From the data below, set down exactly the lines between the one holding "r²SCAN predicts that CdSb$_2$O$_6$" and the one holding "Experimentally, BiCuS2 (Pnma)", inclusive, and no others.

***** Source data *****

cyclo[C(CH(CH2)2)CCHC(CH3)(O)CCH]* + O* → cyclo[C(CH(CH)(CH2))CCHC(CH3)(O)CCH]* + OH* on Ru(10-15)
functional: rev-vdW-DF2
remark: this method missed its lab check
activation barrier from the separately adsorbed reactants: 1.59 eV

Mg1 Te1 (R-3m, no. 166)
functional: DD-r2SCANH
calculated E_g^dir: 3.619 eV
measured: Mg1 Te1 (zincblende, F-43m): band gap 3.4 eV (direct, low temperature)

MgHg3ZnTe5 (R3m), at 4.5 GPa
functional: HISS
calculated E_g^dir: 1.174 eV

DFT results

formula, space group, method, result, expt.
Cs2MnSe2, "P2/m, No. 10", HSE06, "calculated smallest direct band-gap energy Eg,dir 2.54 eV", -
PbZn2O4, "P4122, No. 91", HSE06, "calculated smallest direct band-gap energy Eg,dir 1.95 eV; calculated Eg^SOC 1.96 eV", -
antifluorite sodium oxide, -, HSE06, "calculated smallest direct band-gap energy Eg,dir 3.59 eV", -
Sr3As2O4F4, P21/c, HSE06, "calculated smallest direct band-gap energy Eg,dir 5.29 eV; mass per unit volume 4.11 g/cm^3; E_compound − E_competing phases 16 meV/atom", -
Tl2GaCl9, "C2221, No. 20", r2SCAN, "calculated smallest direct band-gap energy Eg,dir 1.58 eV; calculated Eg^SOC 1.52 eV", -
AgCrO4, Pnma, r2SCAN+U, "calculated smallest direct band-gap energy Eg,dir 0.29 eV", -
MoSi2N4, "R3m, No. 160", HSE06, "calculated smallest direct band-gap energy Eg,dir 2.88 eV; calculated Eg^SOC 2.53 eV", "MoSi2N4 (P-6m2): band gap 1.94 eV (film, 2D layer grown by CVD)"
Ca5Sn2As6, "P2/m, No. 10", HSE06, "calculated smallest direct band-gap energy Eg,dir 0.48 eV; calculated Eg^SOC 0.42 eV", -
LiNbO3-type magnesium titanate, -, HSE06, "calculated smallest direct band-gap energy Eg,dir 5.39 eV; mass per unit volume 3.94 g/cm^3; E_compound − E_competing phases 24 meV/atom", "MgTiO3 (R-3): band gap 3.7 eV (298 K); MgTiO3 (hexagonal, R-3): density 3.85 g/cm³ (298 K)"
SrCa4O5, C2/m, HSE06, "calculated smallest direct band-gap energy Eg,dir 5.48 eV", -
KMg4As3, "P4/mmm, No. 123", HSE06, "calculated smallest direct band-gap energy Eg,dir 1.87 eV; calculated Eg^SOC 1.59 eV", -
CsRbBa3PtHfTa2O13, "Cmcm, No. 63", HSE06, "calculated smallest direct band-gap energy Eg,dir 3.06 eV", -
Bi6UO12, R-3, HSE06, "calculated smallest direct band-gap energy Eg,dir 3.33 eV", -
SrAl2Te2SeS, "R3m, No. 160", HSE06, "calculated smallest direct band-gap energy Eg,dir 2.54 eV; calculated Eg^SOC 2.38 eV", -
BiMg3Al5Te9, "P1, No. 1", HSE06, "calculated smallest direct band-gap energy Eg,dir 2.53 eV; calculated Eg^SOC 2.23 eV", -
orthorhombic bismuth sulfide, -, HSE06, "calculated smallest direct band-gap energy Eg,dir 1.83 eV; calculated Eg^SOC 1.29 eV", band gap 1.3 eV (298 K); Bi2S3 (Pnma): smallest direct gap 1.7 eV (electrodeposited film)
ordered In0.25Ga0.75N, "Pmn21, No. 31", HSE06, "calculated smallest direct band-gap energy Eg,dir 2.34 eV; calculated Eg^SOC 2.33 eV", "In0.25Ga0.75N (alloy, wurtzite, P63mc): band gap 2.71 eV (film, spectroscopic ellipsometry)"
KAc3GeTe3, I4132, HSE06, "calculated smallest direct band-gap energy Eg,dir 0.79 eV", -
NaNO3, R-3, HSE06, "calculated smallest direct band-gap energy Eg,dir 4.54 eV", -
Cs10Mg7Zn3As10, "P-4m2, No. 115", HSE06, "calculated smallest direct band-gap energy Eg,dir 1.20 eV; calculated Eg^SOC 1.09 eV", -
Y4N2Po3, C2/m, HSE06, "calculated smallest direct band-gap energy Eg,dir 1.20 eV; calculated Eg^SOC 0.23 eV", -
TlIn2AlS4, "C2/c, No. 15", HSE06, "calculated smallest direct band-gap energy Eg,dir 2.50 eV; mass per unit volume 4.38 g/cm^3; E_compound − E_competing phases 58 meV/atom", -
LuYAl2O6, Pmn21, HSE06, "calculated smallest direct band-gap energy Eg,dir 7.70 eV; calculated Eg^SOC 7.64 eV", -
LaAg2GaSe4, I222, HSE06, "calculated smallest direct band-gap energy Eg,dir 1.01 eV; calculated Eg^SOC 0.75 eV; mass per unit volume 6.20 g/cm^3; E_compound − E_competing phases 69 meV/atom", -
DFT results

Formula; Space group; Method; Result
barium cobalt platinum oxide (BaCoPtO₄); Pmmn, No. 59; r²SCAN+U; energy of formation -1.60 eV/atom
In5As4P; P21; r²SCAN+rVV10; "density 5.45 g/cm³; energy above competing phases 8 meV/atom; cohesive energy 3.25 eV/atom"
manganese zirconium sulfide (Mn₃ZrS₅); C2/m, No. 12; r²SCAN+rVV10; "largest atomic moment 4.28 μB; magnetisation 0.00 T; lead of parallel spins over the best other order -91 meV per magnetic atom"
lithium cobalt nickel hydride (LiCo₃Ni₄H₂); P3̄m1, No. 164; DFT (r2SCAN); energy of formation -0.04 eV/atom
YFeSi; Pnma; DFT (r2SCAN); energy of formation -0.52 eV/atom
TaRh6Sb; Pmmn; DFT (r2SCAN); energy of formation -0.43 eV/atom
rhodium vanadium sulfide (RhVS₃); R3̄, No. 148; r²SCAN+rVV10; volume 16.5 Å³/atom
NbTeF₂; R3̄, No. 148; r²SCAN+rVV10; volume 22.0 Å³/atom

DFT results

We ran PBEsol on HSE06 geometries on O on C's site next to interstitial O in 4H-SiC [P63mc] (4H polytype, charge +1, spin 1/2, on the hexagonal site of C, about Cs symmetry, nucleus: C with 4 Si at 1.87 to 1.89 Å, 1.89 Å from the atom with the most spin) (remark: this charge is never the stable one) and found that its ¹³C isotropic hyperfine parameter a_iso is 27.0 MHz, its b(¹³C) (where A∥ = a + 2b) is 5.26 MHz and its spin density integrated over the atom's Voronoi cell is 0.066 electrons.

Calculated properties

r²SCAN run on IrCsAs2Se6 (space group C2/m, no. 12) finished: splitting between the top two valence bands at the VBM = 0.41 eV
a calculation of effective masses (r2SCAN on HSE06's structure, without spin-orbit coupling) run on BIBO (BiB3O6) finished: splitting between the top two valence bands at the VBM = 0.67 eV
- CoGaO3 (C2/m), no spin: r²SCAN+U V/N 9.8 A^3/atom
- Ba2CuCoN2 (Cmcm): r²SCAN net magnetization 0.00 Bohr magnetons per atom
- RhPd2 (P-3m1): r²SCAN volumetric mass density 12.04 g/cc, decomposition energy (negative if stable) 28 meV per atom, E_coh 4.52 eV per atom, N(EF) 1.64 per eV per atom
- Na3PbTi2(CN2)6 (R3): r²SCAN (remark: the magnetic order is undecided) net magnetization 0.04 Bohr magnetons per atom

Computed values

the 180° domain wall on (010) in polar orthorhombic (Pca21) ZrO2, with the tetragonal pattern kept and the polar layers shifted by half a cell, strained across the polar axis by 0% along a and -3% along b by r²SCAN+rVV10 → mean bond length of Zr (inside a domain) 2.149 Å, mean bond length of Zr (at the wall) 2.185 Å, mean bond length of Zr (at the moving wall's transition state) 2.232 Å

DFT results

DFT (r2SCAN) run on monoclinic BaKSiTe3 [#12] finished: ΔHf = -1.1 eV/atom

* half-Heusler ZrNiBi(1 0 0), terminated by a half-occupied layer of Ni over ZrBi: r²SCAN out-of-plane displacement of outer nickel atoms (positive away from the slab centre) -0.51 Å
Calculated properties

PBEsol predicts that Mg$_2$VN$_3$ (Cmc2$_1$) has a magnetic moment per atom of 0.0 Bohr magnetons per atom.
r²SCAN gives CeNiSb (F$\bar{4}$3m) a bulk modulus B of 83 GPa.
Experimentally, Gd3Ni7B2 (P63/mmc) has a saturation moment per atom of 1.74 μB (4.2 K, at 7 T). r²SCAN predicts that Gd3Ni7B2 (P63/mmc) (remark: the magnetic order is undecided) has a largest site-resolved magnetic moment of 7.12 Bohr magnetons, a J$_s$ of 0.53 T, a spin polarization ratio at the Fermi energy (absolute value) of 9 % and an energy change from FM to the most stable non-FM ordering of -4 meV per magnetic atom.
PBEsol+DMFT at 600 K with a fixed double counting, paramagnetic predicts that MnFe$_2$Co$_3$ (P4/mmm) has a DMFT spectral gap in the paramagnetic state of 0.0 eV, a max. local √⟨m_z²⟩ (DMFT) of 3.58 Bohr magnetons and a DMFT long-time local moment along one axis in the paramagnetic state, maximum over sites of 3.38 Bohr magnetons.
TASK predicts that cubic perovskite BaZrO$_3$ has a calculated TASK lowest direct band gap minus fundamental band gap of 0.20 eV.
r²SCAN predicts that CdSb$_2$O$_6$ (P$\bar{3}$1m) has a ρ of 6.49 g/cm3, a formation energy with respect to competing phases of -47 meV/atom and an E$_{coh}$ per atom of 4.12 eV/atom.
r²SCAN predicts that monoclinic FeGe(1 0 0) has a surface energy per unit area of 1.2 J m-2.
Experimentally, BiCuS2 (Pnma) has a volume of 21.81 Å³/atom (diffraction). r²SCAN+rVV10 predicts that BiCuS2 (Pnma) has a V/N of 22 Å3/atom.
r²SCAN predicts that Mn$_5$As$_4$ (Cmc2$_1$) has a bulk modulus B of 70 GPa.
r²SCAN predicts that NbNi5 (F-43m) has a V/N of 12 Å3/atom.
r²SCAN predicts that CePtBi (F$\bar{4}$3m) has a largest site-resolved magnetic moment of 0.93 Bohr magnetons, a J$_s$ of 0.00 T and an energy change from FM to the most stable non-FM ordering of -1 meV per magnetic atom.
r²SCAN+rVV10 gives fluorite-type SrCl$_2$(2 1 1) (Fm$\bar{3}$m) a surface energy per unit area of 0.5 J m-2.
the RPA on the volume (on r²SCAN's orbitals) predicts that ZnGa$_3$Sb$_4$ (I$\bar{4}$2m) has a RPA atomic volume of 27.90 Å3/atom.
r²SCAN gives Mn$_3$CoSi$_4$ (R3) a largest site-resolved magnetic moment of 2.11 Bohr magnetons, a J$_s$ of 0.79 T, a spin polarization ratio at the Fermi energy (absolute value) of 57 % and an energy change from FM to the most stable non-FM ordering of 33.8 meV per magnetic atom.
Measurements on the (110) surface of InP (F-43m) find an ionisation energy of 5.85 eV ((110) face, photoemission). r²SCAN predicts that the (110) surface of zinc-blende InP (F-43m) has an ionization potential of 5.4 eV.
r²SCAN+rVV10 predicts that the (01-15) surface of BiSb (R3m) has a surface energy per unit area of 0.5 J m-2.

We ran r2SCAN+rVV10 shifted to the HSE06 gap on C₁₅H₁₇N₃O₅ (space group P2₁, No. 4) and found that its direct absorption onset at α = 1 μm⁻¹ is 5.45 eV, its computed energy difference ΔE (absorption onset minus band gap) is 0.07 eV, its direct absorption onset at α = 10 μm⁻¹ is 5.75 eV, its direct optical absorption coefficient α at λ = 589 nm is 0.00 per μm and its photovoltaic efficiency limit of a 0.5 μm film from direct optical transitions is 0.0 %.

{"compound": "Ca₂Mg₂SeS₃", "space_group": "P2/c, monoclinic", "method": "DFT-r2SCAN", "density [g/cm³]": 3.00, "energy above competing phases [meV/atom]": 49, "cohesive energy [eV/atom]": 4.36}
{"compound": "AgPtO₃", "space_group": "P-1, triclinic", "method": "DFT-r2SCAN", "formation energy [eV/atom]": -0.40}
{"compound": "dibarium nitride", "space_group": "R-3m, rhombohedral", "method": "r2SCAN+rVV10", "density [g/cm³]": 4.61, "energy above competing phases [meV/atom]": -22, "cohesive energy [eV/atom]": 3.72, "states at Fermi level [per eV per atom]": 0.62}
{"compound": "Ta₄Ir₅Al", "space_group": "P2/m, monoclinic", "method": "DFT-r2SCAN", "volume [Å³/atom]": 15.5}
{"compound": "TeO3", "space_group": "R-3c", "method": "DFT-HSE06", "volume [Å³/atom]": 11.5, "experimental value": "volume 11.27 Å³/atom (diffraction)"}
{"compound": "CdAlAsS", "space_group": "Pmn2₁, orthorhombic", "method": "G₀W₀@r2SCAN (with r2SCAN's spin-orbit coupling added)", "computed least direct gap by G0W0 with spin-orbit coupling [eV]": 2.42, "computed excess of the least direct gap over the band gap by G0W0 with spin-orbit coupling [eV]": 0.00}
{"compound": "GeNb₂Te₄", "space_group": "P-1, triclinic", "system": "(0 0 1) surface", "method": "r2SCAN+rVV10", "ionization potential [eV]": 4.60}
{"compound": "chromium(III) oxychloride", "space_group": "Pmmn, orthorhombic", "method": "DFT-r2SCAN", "remark": "the magnetic order is undecided", "largest atomic moment [μB]": 2.45, "magnetisation [T]": 0.71, "lead of parallel spins over the best other order [meV per magnetic atom]": 0.0}
{"compound": "Nd2Rh2Al", "space_group": "Fdd2", "system": "(111) surface", "method": "RPBE", "adsorption energy of N by RPBE [eV]": -1.01}
{"compound": "ScHf4Mo4Sn3B12", "space_group": "P-3m1", "method": "DFT-PBEsol", "computed band gap [eV]": 0.00}
{"compound": "Ge₃Sb₂O₉", "space_group": "P6₃/m, hexagonal", "method": "r2SCAN, without spin-orbit coupling, averaged at 300 K, over all directions", "mean hole mass [mₑ]": 1.83}
{"compound": "NbFeGe₂", "space_group": "Pbam, orthorhombic", "method": "DFT-r2SCAN", "shear modulus [GPa]": 85, "Young's modulus [GPa]": 216}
[r2SCAN+rVV10] Ag1 Bi1 Ca1(10-12) (space group P6_3mc), terminated by half a plane of Ag over Bi and 2 Ca: vacuum work function = 3.20 eV
[r2SCAN meta-GGA] Dy1 P1(1 1 0) (space group Fm-3m), terminated by half a plane of Dy1 P1 over Dy1 P1: vacuum work function = 4.09 eV
[r2SCAN meta-GGA] In5 Ti2(1 1 0) (space group P4/mbm), terminated by 2 In (out of TiIn2) over Ti (out of TiIn2) and 2 In: vacuum work function = 4.31 eV
[r2SCAN meta-GGA] Ca3 Pt4 Si4(0 1 0) (space group Immm), terminated by Ca3 Pt4 Si4 over Ca3 Pt4 Si4: vacuum work function = 3.88 eV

First-principles data

PtNi3Ge4 [#6], (100)-plane biaxial strain: +1%, cell clamped out of plane by PW91 -> DOS within ~0.2 eV of E_F 0.376 states/eV per atom
CrFeCl4 [#8], +2.4% isotropic strain within the (001) plane by r²SCAN+rVV10 -> DOS within ~0.2 eV of E_F 0.564 states/eV per atom, spin polarisation near the Fermi level -58.46 %, highest spin magnetic moment among all atomic sites 3.747 μ_B
body-centered cubic Ag by PBE -> DOS within ~0.2 eV of E_F 0.288 states/eV per atom, average electron speed at the Fermi level 13.69 10⁵ m/s, elastic constant C11 84.32 GPa, elastic constant C12 93.16 GPa, elastic constant C44 54.17 GPa
Hf2P [#189], -1.5% isotropic strain within the (0001) plane by LDA -> DOS within ~0.2 eV of E_F 0.559 states/eV per atom
RuIr [#166], strained +2.4% in shear between [0001] and [1-100] by LAK -> DOS within ~0.2 eV of E_F 0.920 states/eV per atom, average electron speed at the Fermi level 6.900 10⁵ m/s, strain energy E_s 5.134 meV atom⁻¹, shear stress τ 4.746 GPa
cubic Rb3Bi [#225], +0.8% [110] uniaxial strain by RPBE -> DOS within ~0.2 eV of E_F 0.049 states/eV per atom, strain energy E_s 0.119 meV atom⁻¹, σ (uniaxial, tension positive) 0.086 GPa
Pt3SSe5 [#156], -1.5% isotropic strain within the (0001) plane by r²SCAN+rVV10 -> DOS within ~0.2 eV of E_F 0.162 states/eV per atom
TlBiSe2 [#166], constrained to the TlBiS2 lattice by PBE -> DOS within ~0.2 eV of E_F 0.012 states/eV per atom
WNb [#221], under 16 GPa by PBE -> DOS within ~0.2 eV of E_F 0.529 states/eV per atom, average electron speed at the Fermi level 8.939 10⁵ m/s
Nb2SSe2Te [P3m1] by LDA -> DOS within ~0.2 eV of E_F 0.967 states/eV per atom
ScGa3C [#221] by PBE (remark: doubtful) -> DOS within ~0.2 eV of E_F 0.637 states/eV per atom
Co [Fm-3m] by r²SCAN -> DOS within ~0.2 eV of E_F 0.643 states/eV per atom, average electron speed at the Fermi level 5.488 10⁵ m/s, spin polarisation near the Fermi level -59.77 %, Voigt–Reuss–Hill shear modulus 106.8 GPa, modulus of elasticity (Hill average) 273.4 GPa, elastic constant C11 281.6 GPa; vs measured: Young's modulus 199.7 GPa (β (fcc), 298 K), C11 225 GPa (298 K); Co (P63/mmc): shear modulus 75 GPa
monoclinic Ta3Mo in No. 12, (100) facet, 9.2 Å slab / N12 / work function 4.40 eV
orthorhombic LaPd2Rh2Hg in No. 44 / LDA (VWN) (remark: doubtful: it includes the strain energy of another functional's geometry) / energy of mixing from LaPd4Hg and LaRh4Hg in the F-43m structure 34.96 meV/atom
1. an SnS-type monolayer of SnTe, at +4% biaxial strain, relaxed from a polar start: DFT-r2SCAN (remark: not checked against measurements) 2D stress σ along the armchair direction (σ > 0 for tension) 0.91 N/m, 2D stress in the zigzag direction (tensile positive) 1.73 N/m
2. single layer of SnS-type GeS, biaxially strained by -1%, initialized in a polar state and then relaxed: r2SCAN+rVV10 (remark: not checked against measurements) 2D stress σ along the armchair direction (σ > 0 for tension) -0.41 N/m, 2D stress in the zigzag direction (tensile positive) -0.77 N/m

*****

Output for this task:
r²SCAN predicts that CdSb$_2$O$_6$ (P$\bar{3}$1m) has a ρ of 6.49 g/cm3, a formation energy with respect to competing phases of -47 meV/atom and an E$_{coh}$ per atom of 4.12 eV/atom.
r²SCAN predicts that monoclinic FeGe(1 0 0) has a surface energy per unit area of 1.2 J m-2.
Experimentally, BiCuS2 (Pnma) has a volume of 21.81 Å³/atom (diffraction). r²SCAN+rVV10 predicts that BiCuS2 (Pnma) has a V/N of 22 Å3/atom.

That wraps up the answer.